Many thanks for your inquiry and suggestion. Three (3) __kernels are repeatedly invoked as a "trio". A read-after-write does not occur within any of the three kernels. Kernel #1 receives Host-CPU data via a clEnqueueWriteBuffer. Kernel-1 delivers [intermediate] results to Kernel-2 by way of a pass-by-reference pointer to a distinct Global memory buffer. Likewise, Kernel-2 delivers its intermediate results to Kernel-3 in the same way via its own distinct Global memory buffer. Both memory buffers are referred to as "bounce buffers" and are configured as CL_MEM_READ_WRITE and CL_MEM_HOST_NO_ACCESS. Each kernel creates a cl_event object and that object governs the invocation of the subsequent kernel. Completion of the "trio" is governed via a clEnqueueBarrierWithWaitList (to force the GPU to complete all queued tasks) followed by a clWaitForEvents (to block the Host-CPU until the trio is completed).
At this point I'm wondering if there's an unaccounted delay after the completion of the aforementioned process governors while the GPU writes results to its Global memory (i.e. a delay following the issuance of CL_SUCCESS at the completion of the clEnqueueBarrierWithWaitList and clWaitForEvents).
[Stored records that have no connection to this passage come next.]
DFT results

LuCuO$_2$ (#166) / HSE06 hybrid DFT / net magnetization: 0.00 μB per atom
Ga2SbP (P-4m2) / HSE06 hybrid DFT / theoretical E$_g$ (direct): 0.83 eV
Calculated properties

monoclinic GdNbO4 [C2/c], +1% uniaxial strain along [010] by PBE0 => net magnetization 1.17 μB/atom
rhombohedral BaVF6 [R-3] by GGA-PBEsol => formation energy -3.32 eV per atom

In other words, it's assumed that the aforementioned process governors' CL_SUCCESS status (and their corresponding cl_event objects CL_COMPLETE status) account for the completion of all __kernel memory-writes to Global memory (i.e. not delayed as a result of a Global cache's eventual "write-back" with [or without] possible write-combining). Further, it's assumed that any memory-write would invalidate the corresponding Global memory location (or cache-line) to enforce an update for a subsequent memory-read from that same location by a subsequent __kernel (a process that's akin to the MESI [Modify, Exclusive, Shared, or Invalidate] memory consistency protocol). As an aside, I remember (years ago) about VxWorks' "virtual = physical" memory that required a memory-read immediately following any memory-write to force Cache-to-Host memory consistency between the Host processor's write-combining write-back cache and Host's SDRAM (Global) memory. Maybe that's going on here?